Flowers are the most-purchased Mother's Day gift, and two-thirds of consumers plan to pick up a bouquet for Mom this year. They can be expensive though. Kelli Grant, Senior Consumer Reporter for SmartMoney.com, discusses how to make sure you're getting a good value.
Order as early as you can. Some vendors offer fewer sales and higher delivery fees as the week progresses. You might also see more substitutions on late orders, since it's down to what the florist has on hand. You might pay premiums of up to $20 for delivery on Mother's Day weekend. Make sure you order by Thursday at the latest.
Hunt down the sales. Local florists and online sites both offer plenty of Mother's Day specials. Check their sites, as well as coupon code sites, for discounts. You might save up to 50% on a specific bouquet, or 20% site-wide.

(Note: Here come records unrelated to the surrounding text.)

formula  space group  functional  predicted bandgap energy [eV]
Ni2AlP  P21/c  ML-GGA-PBEsol  0.00
Cu2MnTe3  Pmmn  ML-r2SCAN+rVV10  0.00
tetragonal U₂TiC₂  I4/mmm, no. 139  ML-r²SCAN  0.00
tetragonal Ba₂Pd₅P  I4mm, no. 107  ML-r²SCAN  0.00
Hf3Zr4Zn10Pd6Au12  P-3m1  ML-r²SCAN  0.00
trigonal SrAuNi₂Ga  P-31m, no. 162  ML-r²SCAN  0.00
KLa2AgS4  Cmcm  ML-r2SCAN+rVV10  1.74
monoclinic Gd₂MgHfO₆  P2₁/m, no. 11  ML-r²SCAN  4.42
orthorhombic PdCu₅  Cmmm, no. 65  ML-r²SCAN  0.00
triclinic Na₃Ca₂PaTl₃CrSe₉  P1, no. 1  ML-r2SCAN+rVV10  0.70
monoclinic CaZr₅Al₂  P2₁/m, no. 11  ML-r²SCAN  0.00
C10H13BrO4S  P-1  ML-r²SCAN  4.12
orthorhombic YbAgSe₂  P2₁2₁2₁, no. 19  ML-r2SCAN+rVV10  0.00
Sn(SeO3)2  P21/c  ML-r2SCAN+rVV10  4.05
monoclinic Ba₂PdAl  Cm, no. 8  ML-r2SCAN+rVV10  0.00
trigonal Ba₂OF₂  P-3m1, no. 164  ML-r²SCAN  4.02
monoclinic Tc₆VGe  C2/m, no. 12  ML-r²SCAN  0.00
hexagonal Ti₄SbPd₂S  P-6m2, no. 187  ML-r²SCAN  0.00
tetragonal LiNi₄Zn₈  I4/mmm, no. 139  ML-r²SCAN  0.00
orthorhombic KF  Pnma, no. 62  ML-r²SCAN  7.07
rhombohedral Ca₈AuAs₃Te₄  R-3m, no. 166  ML-r2SCAN+rVV10  1.22
orthorhombic Li₁₆Ti₈WMo₇O₄₈  Aem2, no. 39  ML-r2SCAN+U  2.91
tetragonal N₄CrTe₄  I-4, no. 82  ML-r²SCAN  0.00
hexagonal Y₄Be₂Zn₃Cd₂N  P-6m2, no. 187  ML-r²SCAN  0.00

At the ML-r²SCAN level, Ni2Ga3 on β-Ga2O3(001) shows an interface energy of 1.53 J/m².
According to ML-r²SCAN, Cu$_{3}$Se$_{2}$/InAlAs$_{2}$(110) has an interface energy of 0.28 J/m².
# A fitted model's guesses for real and hypothetical materials (not calculations)

formula  space group  functional  remark  result
K2Yb2PdCl8  P-43m  ML-r2SCAN+rVV10  -  bulk modulus 29.2 GPa
ScRe2/N-terminated diamond(001) metal-semiconductor junction  -  ML-r2SCAN with HSE06 band edges  this method failed a lab check  electron barrier 3.41 eV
Crystal & Space group & Case & Theory & Remark & Result \\
\hline
Si(111) covered by ZrIr$_{3}$ & - & - & ML-r2SCAN with HSE06 band edges & this method failed a lab check & electron barrier 0.54 eV \\
diamond(111) covered by AuCu$_{3}$ & - & - & ML-r2SCAN with HSE06 band edges & this method failed a lab check & electron barrier 4.20 eV \\
Sn$_{3}$ThN & P4/nmm & - & ML-r2SCAN meta-GGA & - & bulk modulus 65 GPa \\
CuNi$_2$TeO$_6$ & #1 & - & ML-r2SCAN+U+rVV10 & - & predicted band gap 1.38 eV \\
Cu2HfO3 & Pmmn & - & ML-r2SCAN+U+rVV10 & without LO-TO splitting & top optical phonon 742 cm-1 \\
InNi$_{6}$Se & P1 & - & ML-r2SCAN meta-GGA & - & predicted band gap 0.00 eV \\
c-BN(001) covered by PdCu$_{3}$ & - & - & ML-r2SCAN with HSE06 band edges & this method failed a lab check & electron barrier 3.55 eV \\
Y$_{3}$Zr on amorphous Al$_{2}$O$_{3}$, with 7 interfacial O atoms per nm² & - & - & ML-r2SCAN meta-GGA & a learned potential made the glass & unrelaxed work of separation 2.95 J/m² \\
TaON(11-1) (P2$_{1}$/c) with a NbIr$_{3}$(110) (Pm-3m) overlayer & - & - & ML-r2SCAN+rVV10 with HSE06 band edges & this method failed a lab check & electron barrier 0.72 eV \\
amorphous Y0.8Ga0.2O1.5 on Si & - & - & ML-r2SCAN with hybrid band edges & a learned potential made the glass; this method failed a lab check & electron barrier 1.43 eV \\
TiMoAl2Si2 & C2 & - & ML-r2SCAN meta-GGA & - & bulk modulus 155 GPa \\
amorphous Ti48Si39Ta13 oxide & - & - & ML-HSE06 hybrid DFT & a learned potential made the glass & predicted gap with tail states 4.36 eV \\
In0.5625Ga0.4375As/InAs on AlP(001) & - & - & ML-HSE06 + spin-orbit coupling & this method failed a lab check & electron barrier from the first layer into the second -0.33 eV \\
LaLuO$_{3}$(100) (Pnma) on top of SiO$_{2}$(100) (I-42d) & - & - & ML-r2SCAN+rVV10 & this method failed a lab check & work of separation 2.88 J/m² \\
SnAgY & P-62m & (11-21) surface & ML-r2SCAN meta-GGA & - & adsorption energy of H by r2SCAN -0.80 eV \\
Nb$_{4}$Zr$_{2}$NaS$_{10}$ & R-3m & - & ML-r2SCAN, quasi-harmonic to first order & - & mean linear thermal expansion at 300 K by r2SCAN 12.1 10⁻⁶/K \\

Calculate total costs. That enticingly cheap online bouquet probably won't be once you factor in taxes, fees and delivery. That can easily add $20 to the bouquet cost. Some sites also charge $10 to $15 extra for a vase, or up to $15 extra to have it delivered by a certain time of day. Factor all that in when you're shopping around.
Even if you grab a cheap bunch of flowers from the corner store or supermarket, experts say you can easily rearrange them to look like a pricier bouquet. They suggest picking blooms of the same color. Or just get a few smaller bouquets of the same single type, like roses or tulips.
We did a test of some sites that ship bouquets, and it's safe to say that consumers should take preview pictures with a grain of salt when they're ordering. It's common for both sites and local florists to make substitutions. If it's important that Mom's bouquet have say, yellow roses, you may want to call a local florist and order an arrangement to your specifications.